Use the forum thread on sentence embedding to answer these:
(a) Which vectors has Abhishek_Das obtained for each word in a sentence?
(b) What default value does embedding_dim have in the definition of load_embeddings?
(c) If "hello" is the first in glove, what must the word id be?
====== Text under study ======
Sentence embedding

Abhishek_Das · February 20, 2019, 7:04am

I have obtained the GloVe vectors for each word in a sentence. But I am not able to figure out that how should I obtain the embedding for the whole sentence. would averaging of the word vectors works? If not please suggest the way out. The method must preserve the semantic meaning of the sentence.

gaikin · February 28, 2019, 6:07am

You should use torch.nn.Embedding.
Ok, first you should read Glove from file.

#import numpy as np
def load_embeddings(words_id2vector_filename, words_count, embedding_dim=100):
    word_emb = np.zeros([words_count , embedding_dim], np.float32)
    embeddings = word_emb
    word2vec = json.load(open(words_id2vector_filename, 'r'))
    for id, vec in word2vec.items():
        embeddings[int(id)] = vec
    return torch.from_numpy(embeddings)

glove_vectors = load_embddings(...)
#init a embedding layer
embed_layer = torch.nn.Embedding(words_count, embedding_dim)

#use glove init embed weights
embed_layer = Parameter(glove_vectors)

In order to use embed_layer, you have to map each word to its index id, which also corresponds to position in glove. For example, if “hello” is the first in glove, so the word id must be 0.
====== Input data ======
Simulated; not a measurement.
{"formula": "CsMg4Sb3", "space_group": "P4/mmm", "property": "effective masses", "method": {"name": "r²SCAN+rVV10 without spin–orbit coupling or phonons, as the bare bands' conductivity masses, averaged over each edge's carriers at 300 K", "program": "The DFT code and BoltzTraP2 26.3.1", "known_error": "In our tests against HSE06 with spin–orbit coupling, r²SCAN's mean masses were 8% off for the electrons of 12 semiconductors and 13% off for the holes of nine, which were mostly too light."}, "notes": ["A carrier's mass is the harmonic mean over directions.", "The distance to the next band is the least at one k-point, among the states within 0.1 eV of the edge.", "Spin–orbit coupling on its heavy atoms can change the masses markedly.", "Coordinates of k are in the reciprocal axes of the conventional cell.", "The remaining notes are on the crystal's structure and ground state.", "The gap in r²SCAN+rVV10 is typically 20 to 30% too narrow, by our tests.", "With spin–orbit coupling a gap in r²SCAN+rVV10 is usually too narrow, so it needn't be nearer the real one than the gap without."], "values": {"electron_mass_mₑ": 0.37, "electron_masses_by_direction_mₑ": {"in the ab plane": 0.33, "along c": 0.47}, "electron_density_of_states_mass_mₑ": 0.36, "effective_density_of_conduction_states_at_300_K_per_cm3": 5.5e+18, "conduction_bottom_at": "M", "distance_to_the_next_conduction_band_eV": 0.78, "hole_mass_mₑ": 0.92, "hole_masses_by_direction_mₑ": {"in the ab plane": 1.4, "along c": 0.56}, "hole_density_of_states_mass_mₑ": 2.1, "effective_density_of_valence_states_at_300_K_per_cm3": 7.9e+19, "valence_top_at": "near k = (0.09, 0.07, 0)", "distance_to_the_next_valence_band_eV": 0.0}, "structure": {"cell": {"a": 4.715, "c": 11.394}, "sites": [["Cs", "1a", 0, 0, 0], ["Mg", "4i", 0, 0.5, 0.3404], ["Sb", "1b", 0, 0, 0.5], ["Sb", "2h", 0.5, 0.5, 0.206]], "relaxed_in": "r²SCAN+rVV10", "starting_structure": "a calculated one, made by putting other elements into a structure from the Materials Project or the Crystallography Open Database and relaxing it with the learned potential PET-OMat"}, "ground_state": {"method": "r²SCAN+rVV10", "program": "dft", "energy_above_hull_meV_per_atom": 0, "magnetic_order": "none"}, "run_times": {"this_property": ["r²SCAN+rVV10 single point with band energies, 2 runs (8 atoms, 32 k-points): 7 s (bands at 1 k-point) and 21 s (bands at 30 k-points) on 4 vCPUs (Intel Xeon).", "r²SCAN+rVV10 single point with band energies, 5 runs (8 atoms, 32 k-points): from 7 s (bands at 242 k-points) to 16 s (bands at 320 k-points) on 16 vCPUs (Intel Xeon), summing to 49 s.", "BoltzTraP2, band interpolation and Boltzmann transport (8 atoms, 5 bands, 637 irreducible k-points): 11 s on 4 vCPUs (AMD EPYC).", "Together these used 16 vCPU-minutes."]}}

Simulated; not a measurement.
{"formula": "CdSnAsP", "space_group": "R3m", "property": "electric field gradients and quadrupole couplings", "method": {"name": "r²SCAN+rVV10", "program": "dft", "known_error": "In our tests on 74 crystals, 83 quadrupole couplings of various elements lay typically 10% from the measured ones, and within 25% four times in five, though small ones can be far off."}, "notes": ["The gradients are for atoms at rest. Vzz is the tensor's principal value of largest size. A coupling is the size of eQVzz/h, for the isotope's tabulated quadrupole moment Q (Stone, IAEA, INDC(NDS)-0833, 2021).", "Spin–orbit coupling is left out, which can move the gradients at and beside Sn. In our tests it moved some heavy elements' by next to nothing, and Bi's in Bi₂Se₃ by over half."], "caution": "Some of these results are doubtful; see the notes after them.", "structure": {"cell": {"a": 4.238, "c": 20.658}, "sites": [["Cd", "3a", 0, 0, 0], ["Sn", "3a", 0, 0, 0.4784], ["As", "3a", 0, 0, 0.8662], ["P", "3a", 0, 0, 0.3597]], "relaxed_in": "r²SCAN+rVV10", "starting_structure": "a calculated one from the Alexandria database"}, "values": {"sites": {"Cd": {"Vzz_1e21_V_per_m2": 15.1, "asymmetry": 0.0}, "Sn": {"Vzz_1e21_V_per_m2": -12.7, "asymmetry": 0.0}, "As": {"Vzz_1e21_V_per_m2": -12.0, "asymmetry": 0.0, "Vzz_axis": "along c (towards a neighbouring Cd)", "isotope": "75As", "quadrupole_coupling_size_MHz": 90.4, "highest_NQR_line_MHz": 45.2}, "P": {"Vzz_1e21_V_per_m2": 7.72, "asymmetry": 0.0}}}, "ground_state": {"method": "r²SCAN+rVV10", "program": "dft", "energy_above_hull_meV_per_atom": 48, "magnetic_order": "none"}, "notes_on_the_results": {"notes": ["By Löwdin's projections, As's p orbital along the axis of Vzz holds 1.44 electrons, and the two across it 1.15 each on average. These counts move charge from anions to cations, so they compare only between sites with like neighbours, and to about 0.03 electron. In our tests such counts followed large changes of a gradient, but not always those of about 10%.", "At Cd, Sn and P, a coarser mesh of k-points may change the gradient by up to a quarter, or by 0.04 × 10²¹ V/m² where it is small.", "The remaining notes are on the crystal's structure and ground state.", "Another structure of this formula, one from OQMD in space group Cc, lies 46 meV per atom below the crystal.", "The ground state's bands, in r²SCAN+rVV10, touch or overlap only slightly, and that functional can close a real gap."]}, "run_times": {"this_property": ["r²SCAN+rVV10 single point with electric field gradients, 2 runs (4 atoms): 16 s (4,000 k-points) and 23 s (10,584 k-points) on 16 vCPUs (AMD EPYC).", "r²SCAN+rVV10 single point (4 atoms, 2,048 k-points): 34 s on 4 vCPUs (AMD EPYC).", "Together these used 13 vCPU-minutes."]}}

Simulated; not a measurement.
{"formula": "Pt5AlSi", "space_group": "P4/mmm", "property": "orbital make-up of the electronic states", "method": {"name": "r²SCAN, with Löwdin's projections of the states", "program": "our DFT code", "known_error": "In our tests on 61 crystals, our DFT code and VASP agreed within 0.05 eV on a centre and 1 point on a share nine times in ten, but another choice of orbitals often changes a share by 10 to 60% of itself, and typically moves a centre by 0.1 eV, or by 0.3 for an early metal's d and 0.7 for a metal's p."}, "notes": ["Our DFT code projects the states on free atoms' orbitals, made orthogonal by Löwdin's method, and our own script averages over energy, so counts and shares are approximate.", "A shell's centre is the mean energy of the middle 80% of its filled states, over all its element's atoms, and its marks are the means around their 10% and 90% points. Its count includes its share of the bonds, so a formally empty shell has one too.", "Energies are from the Fermi level, and states are counted down to −12 eV, or −17 for Al 3p and Si 3p. A shell may have gaps between its marks, so its centre is a mean and needn't be a level. Weight in a distant band can pull a mark far out, and the centre too.", "Densities of states are of both spins, and are converged to about 5%, except beside narrow peaks and in dips. Those at the Fermi level are averaged over about 0.1 eV, so beside a steep edge they take in its tail.", "The rest of the states lies in shells that aren't named, such as most elements' outer s, or in no orbital, as between the atoms. Most metals' empty p shells aren't projected on, so their neighbours' counts and shares take in part of that weight.", "These states are calculated without spin–orbit coupling, which would split Pt 5d."], "structure": {"cell": {"a": 3.905, "c": 6.915}, "sites": [["Pt", "1a", 0, 0, 0], ["Pt", "4i", 0, 0.5, 0.2862], ["Al", "1c", 0.5, 0.5, 0], ["Si", "1b", 0, 0, 0.5]], "relaxed_in": "r²SCAN", "starting_structure": "a calculated one from the Alexandria database"}, "values": {"filled_shells": {"Pt 5d": {"electrons_per_atom": 9.0, "centre_eV": -3.44, "lower_mark_eV": -6.1, "upper_mark_eV": -1.1}, "Al 3p": {"electrons_per_atom": 2.1, "centre_eV": -4.73, "lower_mark_eV": -7.7, "upper_mark_eV": -1.4}, "Si 3p": {"electrons_per_atom": 2.9, "centre_eV": -4.84, "lower_mark_eV": -7.5, "upper_mark_eV": -0.9}}, "states_at_the_fermi_level_per_eV_per_atom": 0.43, "mean_states_per_eV_per_atom_in_ranges_from_the_fermi_level": {"−1.5 to 0 eV": 0.83, "−0.3 to 0 eV": 0.54, "0 to 0.3 eV": 0.29, "0 to 1.5 eV": 0.2}, "shares_at_the_fermi_level_percent": {"Pt 5d": 75, "Si 3p": 7, "Al 3p": 4, "the rest": 14}, "states_at_the_fermi_level_per_eV_per_atom_of_its_element": {"Pt 5d": 0.45, "Al 3p": 0.11, "Si 3p": 0.22}}, "ground_state": {"method": "r²SCAN", "program": "our DFT code", "energy_above_hull_meV_per_atom": 11, "magnetic_order": "none"}, "notes_on_the_results": {"notes": ["Within 1.5 eV of the Fermi level the density of states, per eV and atom and averaged over about 0.1 eV, is highest (1.40) at the lower end of that range. Within 1.5 eV of the Fermi level it is lowest (0.090) at +0.75 eV."]}, "run_times": {"this_property": ["Our DFT code, r²SCAN single point with density of states (7 atoms, 405 k-points, 2,890-point k-mesh for the density of states): 31 s on 4 vCPUs (AMD EPYC)."]}}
======
● Response box:
(a) The GloVe vectors.
(b) 100
(c) 0